Three Imaginary Girls

Seattle's Indie-Pop Press – Music Reviews, Film Reviews, and Big Fun

[Joy Divison - Unknown Pleasures]

It’s the album cover that has inspired possibly the coolest t-shirt in rock music history.

Peter Hook is taking Unknown Pleasures out on the road with his band The Light, and the ten tracks on the album will do for those of us reading this website what a reunion of Pink Floyd doing Dark Side of The Moon would do for our parents, aunts, and uncles. Unfortunately, due to dissolving relationships of his own and many other problems, there is no Ian Curtis to moan into the abyss this time — but Hook has had experience in both JD and the follow-up band made from its ashes-phoenix, New Order, and is throwing in some tracks from original punk band Warsaw besides.

Can you believe all this live music revival goodness will be happening in Seattle next week, December 7, at the Showbox at the Market? There are some people who grumble about the “playing the whole album live” business, but I’m sure even they are intrigued. Especially them, actually. Unknown Pleasures is an album’s album, great single tracks regardless, due to its uniformity of sound and over-plus of existential intensity, which these music fans are probably all up in. Unknown Pleasures is the album where the post-punk strip-down happened first, best, and the most — it is to rock music what Wagner is to opera (and Hook’s bass is to alternative dance music as Jimi Hendrix’s guitar was to hard rock).

Chris Ott of Pitchfork in his 33 1/3 devoted to the LP called it “the end of pop … .” The late Tony Wilson, famous for founding the Manchester-based label and club that would give Joy Division their boost into history, is quoted in Simon Reynolds’ new book Totally Wired as saying about the “crazed (but) deliciously clever” producer, “Martin Hannett is the kind of man who could hear the sound of the moon moving around the earth.” He also claims the band hated Unknown Pleasures due to it being created fully out of absolute hardship and creative suffering, and “if they’d had their way it never would have been released.”
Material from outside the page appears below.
First-principles data

At the DD-RSH-CAM level, a substitutional Ga impurity at the Zr site (Ga_Zr) in tetragonal ZrO2 (remark: this method missed its lab check) shows a highest stable charge state of 1 e and a lower limit of the stable charge states of -3 e.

Though the historical and aesthetic reign of Unknown Pleasures may have had quite a bit to do with Hannett and with the patronage of Wilson, chief of Factory (the label for UP and its also-crucial follow up Closer) and The Hacienda (the club they got serious at and played regularly), the music played by those musicians is essential and immortal enough to keep young bands coming back to it year by year, a sort of dark pool of eternal creative life. All I know is when the girl I’d fallen madly in love with dumped me (for the first time), leaving me in a windowless basement bed-sit in Spokane in the middle of a deep-snowed winter, all I did was lie in bed and play this one LP over and over, only rising to flip it over. (Imagine if CD players with repeat had existed then! I’d still be there now, listening to “Interzone,” my eyes no longer seeing, like a pale little fish at the bottom of the ocean.)
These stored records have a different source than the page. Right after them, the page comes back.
Compound; Symmetry; System; Functional; Remark; Result
amorphous HfO2 with 6.7 OH per nm²; -; "C atom (bonded to 2 H and 2 C; one of 2 alike) of intact adsorbed BuNH2, coverage 0.84 per nm²"; r2SCAN ΔSCF on r2SCAN+rVV10 geometries; "its lab check passed, but had no case like this; one small patch, and a learned potential made the glass"; core-level C 1s binding energy (from the vacuum level of the adsorbate-free surface, calibrated to one measured line) 289.64 eV
bare Cu(111) surface; -; "reaction Et2S → C4H9S* + H* (by C-H scission; Et2S = diethyl sulfide), 10 Pa gas pressure, 0.88 nm² cell"; transition-state theory on rev-vdW-DF2//r2SCAN+rVV10; "this method missed its lab check on sticking probabilities; assumes that the H is carried off"; "log10 of the net rate per site in s⁻¹, ignoring competing reactions (150 °C) -4.1; log10 of the net rate per site in s⁻¹, ignoring competing reactions (250 °C) -3.3; log10 of the net rate per site in s⁻¹, ignoring competing reactions (350 °C) -2.7; log10 of the net rate per site in s⁻¹, ignoring competing reactions (450 °C) -2.2"
the gas-phase dissociative ionization e⁻ + Ti(vinyl)4 → Ti(vinyl)3⁺ + C2H3 + 2 e⁻; -; -; ωB97M-V//ωB97X-D3(BJ); not checked against measurements; thermochemical threshold energy at 0 K 8.75 eV
elementary step CH3NC(CH3)O* + * → CH3NC(CH2)O* + H* on Ru(10-11); -; -; harmonic transition-state theory on r2SCAN+rVV10//rev-vdW-DF2; the same calculation in rev-vdW-DF2 missed its lab check on barriers; "log10 of the forward rate constant in s⁻¹ (200 °C) 8.0; log10 of the forward rate constant in s⁻¹ (300 °C) 8.8; log10 of the forward rate constant in s⁻¹ (400 °C) 9.4; log10 of the backward rate constant in s⁻¹ (300 °C, per site at unit coverages) 5.0"
MoOCl* on Si-terminated Mo3Si(110); -; -; optB88-vdW//rev-vdW-DF2; the same calculation in rev-vdW-DF2 missed its lab check on binding energies; "harmonic free energy of adsorption at 10 Pa (200 °C) -3.64 eV; harmonic free energy of adsorption at 10 Pa (300 °C) -3.35 eV; harmonic free energy of adsorption at 10 Pa (400 °C) -3.07 eV"
α-cristobalite SiO2(101) with a single-silanol density of 4.9 nm⁻²; -; band of the O-H stretch of weakly hydrogen-bonded OH bonded to Si (3 modes per cell) at the reacting site before the step O-H* + Si(nPr)(OMe)3 → O-Si(nPr)(OMe)2* + MeOH, supercell cross-section 1.6 nm²; GGA-PBEsol; such values missed their lab check in r2SCAN+rVV10; harmonic wavenumber (intensity-weighted mean) 3491 cm-1
HCN* dissociation to CH* and N* on HfN(100) with mixed Hf/N termination; -; -; RPBE//rev-vdW-DF2; "not checked against measurements; the program warned about an electronic state"; reaction energy (each species adsorbed separately) 2.03 eV
amorphous multicomponent oxide with In, Ga and Zn cations in a mole ratio of 4:1:1; -; "O atom (bonded to 3 In and 1 Zn; 3.98 Å from the defect) at an O vacancy (charge +2; the missing O was bonded to 3 In and 1 Ga; nearest metals In at 2.2 Å, In at 2.3 Å, In at 2.4 Å, Ga at 2.4 Å and In at 3.1 Å)"; HSE06 on r2SCAN geometries; "such values missed their lab check; a learned potential made the glass"; quadrupole coupling C_Q of ¹⁷O 1.35 MHz
substitutional B at a site 4.6 Å below the Nb(110) surface; -; -; rev-vdW-DF2; this method missed its lab check on pure metals; substitution energy (B taken from gaseous BH3 minus 3/2 H2, Nb returned to solid Nb) 0.14 eV
TiN (100), bare; -; full inhibitor layer of 1,2-ethanedithiol (bound by ethanedithiol → C2H5S2* + ½ H2), surface cell area 1.78 nm², 3.4 molecules nm⁻²; r2SCAN+rVV10; this method missed its lab check on layers' densities and losses; "mean reaction energy per molecule -2.02 eV; reaction energy of putting back the most weakly held molecule -1.91 eV"
NH2/H-terminated Si(100)-(2×1) (one of each per dimer, all NH2 on the same side of the dimer row); -; reaction N-H* + GaMe3 → N-GaMe2* + CH4 (first ligand exchange), slab area 1.18 nm² per cell; rev-vdW-DF2//r2SCAN+rVV10; r2SCAN+rVV10 missed its lab check on barriers; "activation barrier (from the adsorbed state) 1.24 eV; transition-state energy (relative to the separated reactants) 0.33 eV; reverse barrier (from the adsorbed products) 1.87 eV; overall barrier (largest rise from any state to a later one, desorption included) 1.24 eV"
gas-phase reaction Ge(acnac)2 → Ge(acnac) + acnac; -; acnac: 4-methylamino-3-penten-2-onato; ωB97M-V//PBE0-D3(BJ); not checked against measurements; "bond dissociation enthalpy at 298 K 305.5 kJ/mol; Gibbs energy of reaction at 298 K and 1 bar 239 kJ/mol; Gibbs energy of reaction at 500 K and 1 bar 193 kJ/mol; Gibbs energy of reaction at 700 K and 1 bar 148 kJ/mol"
amorphous In-Ga mixed oxide with a molar In-to-Ga ratio of 3:1; -; "O atom (bonded to 2 In and 1 Ga; 3.83 Å from the defect) at interstitial H (charge +1; as a hydroxyl; nearest metals Ga at 2.3 Å, In at 2.6 Å, In at 2.8 Å, In at 3.0 Å and In at 3.0 Å)"; r2SCAN meta-GGA; "such values missed their lab check; a learned potential made the glass"; "quadrupole coupling C_Q of ¹⁷O 5.22 MHz; field-gradient asymmetry η 0.49"
ZrSi; Cmcm; off-center O on Si's site; r2SCAN + defect scattering theory; not checked against measurements; "residual resistivity in the dilute limit (averaged over directions) 31.2 μΩ cm per at.%; residual resistivity in the dilute limit (along a) 36.0 μΩ cm per at.%; residual resistivity in the dilute limit (along b) 34.1 μΩ cm per at.%; residual resistivity in the dilute limit (along c) 23.5 μΩ cm per at.%"
tetragonal (P42/nmc) phase of ZrO2 doped with Ca on 3.12% of cation sites, with 1.56% of the O sites vacant for charge compensation; -; epitaxially strained to the (001) plane of the polar phase at -2% biaxial strain, in its own lowest-energy orientation, single Zr31CaO63 SQS; GGA-PBEsol; the same calculation in r2SCAN+rVV10 missed its lab check; "mean static permittivity (at fixed strain) 39.9; static permittivity normal to the film (at fixed strain, with its fourfold axis in the film's plane) 53.1; lowest principal static permittivity (at fixed strain) 21.0; middle principal static permittivity (at fixed strain) 45.1; highest principal static permittivity (at fixed strain) 53.7"
the reaction SiHI2* → SiI2* + H* on Si-terminated MnP-type RhSi(011) (axes b < a < c); -; -; optB88-vdW//rev-vdW-DF2; the same calculation in rev-vdW-DF2 missed its lab check; activation barrier from the adsorbed reactant 0.36 eV
clean RuAl(110) slab; -; "surface Ru atom (bonded to 6 Al and 4 Ru, and to C and S of the adsorbate; 0.2 Å above the adsorbate-free surface's top heavy atom) beside reacted thiophene (rearranged), coverage = 1.00/nm2"; PBEsol ΔSCF on r2SCAN+rVV10 geometries; "its lab check passed, but had no case like this; other products may be lower"; core-level Ru 3d5/2 binding-energy shift (relative to the substrate's own line) 0.60 eV
reaction Co(Me-amd)2(g) + 2 SiH4(g) → CoSi2(s) + 2 CH3NC(CH3)NCH2(g) + 5 H2(g); -; Me-amd: N,N'-dimethylacetamidinate; RPBE//rev-vdW-DF2; this method missed its lab check, putting depositions too far uphill; "electronic reaction energy 0.07 eV; reaction free energy with each gas at 1 bar (200 °C) -2.51 eV; reaction free energy with each gas at 1 bar (300 °C) -2.95 eV; reaction free energy with each gas at 1 bar (400 °C) -3.41 eV"
gas-phase abstraction Ni(tmeda)Cl2 + H → Ni(CH3N(CH2)CH2CH2N(CH3)CH3)Cl2 + H2; -; tmeda: tetramethylethylenediamine; ωB97M-V//ωB97X-D3(BJ); spin-contaminated; "Eckart tunneling factor at the highest transition state (100 °C) 6.7; Eckart tunneling factor at the highest transition state (200 °C) 2.9; Eckart tunneling factor at the highest transition state (300 °C) 2; Eckart tunneling factor at the highest transition state (400 °C) 1.6"
isolated neutral Nb–Ir diatomic system; -; lowest-lying state found, unrestricted orbitals; scalar-relativistic r2SCAN; -; "expectation value of S² (0.35 Å apart) 1.00; expectation value of S² (0.4 Å apart) 0.26; expectation value of S² (0.45 Å apart) 6.01; expectation value of S² (0.5 Å apart) 6.01; expectation value of S² (0.6 Å apart) 6.01; expectation value of S² (0.7 Å apart) 6.00"
cubic boron nitride; -; Ru substituting for B, defect charge +1, concentration 1e20 cm⁻³, carrier-phonon scattering not included; r2SCAN + T-matrix and Boltzmann transport; "this method missed its lab check on dopants that give free carriers; the defect's scattering is probably a little low"; "lattice thermal conductivity at 300 K (free paths limited by boundaries to 20 nm) 57.4 W/(m K); lattice thermal conductivity at 300 K (free paths limited by boundaries to 100 nm) 144 W/(m K); lattice thermal conductivity at 300 K (free paths limited by boundaries to 1000 nm) 247 W/(m K)"
loss of one H atom from adsorbed CHC to the Mo(110) surface, leaving C2* and H*, at an oxygen precoverage of 14.3 atoms per nm²; -; cell cross-section 1.12 nm^2; rev-vdW-DF2; "this method missed its lab check on clean surfaces' barriers; the surface itself rearranges; the layer rearranges into a higher form than its reference, and a lower one may exist; the search may have missed a lower arrangement of the layer; no saddle, and the path may rise further"; energy of the proposed path's top above the adsorbed reactant 2.15 eV
MoOCl2* dissociation to MoOCl* and Cl* on Mo/Si-terminated t-MoSi2(110); -; -; RPBE//rev-vdW-DF2; this method puts whole depositions too far uphill; reaction energy (each species adsorbed separately) -0.26 eV
non-crystalline Si3N4 with 4.3 surface NH2 and 4.3 surface NH per square nanometer; -; "reaction N-H* + WF6 → N-WF5* + HF at a full inhibitor layer of acetic acid (bound by AcOH + NH2* → C2H3O2* + NH3; 4.3 per nm²), less one molecule per cell,, 10 Pa gas pressure, 1.16 nm² cell"; transition-state theory on HSE06-D3(BJ)//r2SCAN+rVV10; "not checked against measurements; its edge-sharing tetrahedra may be unusually reactive; one patch of a glass that a learned potential made; the slab has a lower form; with estimated vibrations"; "Arrhenius activation energy of the reaction from the adsorbed state (400 °C) 1.22 eV; log10 of the rate constant of the reaction from the adsorbed state in s⁻¹ (400 °C) 4.1; log10 of the reverse rate constant in s⁻¹ (400 °C) 1.0; Arrhenius activation energy of desorption of the gaseous product (400 °C) 0.48 eV; log10 of the rate constant of desorption of the gaseous product in s⁻¹ (400 °C) 11.7; log10 of the reaction probability per collision (400 °C) -8.2"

“She’s Lost Control,” “Transmission,” “Atmosphere,” and the stand-alone single “Love Will Tear Us Apart” all came from sessions Joy Division did starting in April of 1979, as 15 songs they’d been rehearsing — and then sacrificed to the mercurial, drug-stoked Hannett, formed through their ferocious ambition and his “impatient, cerebral hyperactivity.” Their sound was broken down piece by piece, the buzz-saw roar of Ian Curtis on vocals, Peter Hook on bass and backing vocals, Bernard Summer on guitar and keyboards, and Stephen Morris on drums minimalistically reinvented as Joy Division starring in their debut Unknown Pleasures.

Don’t miss this chance to hear one of its primary players displayed all its icy charms at once!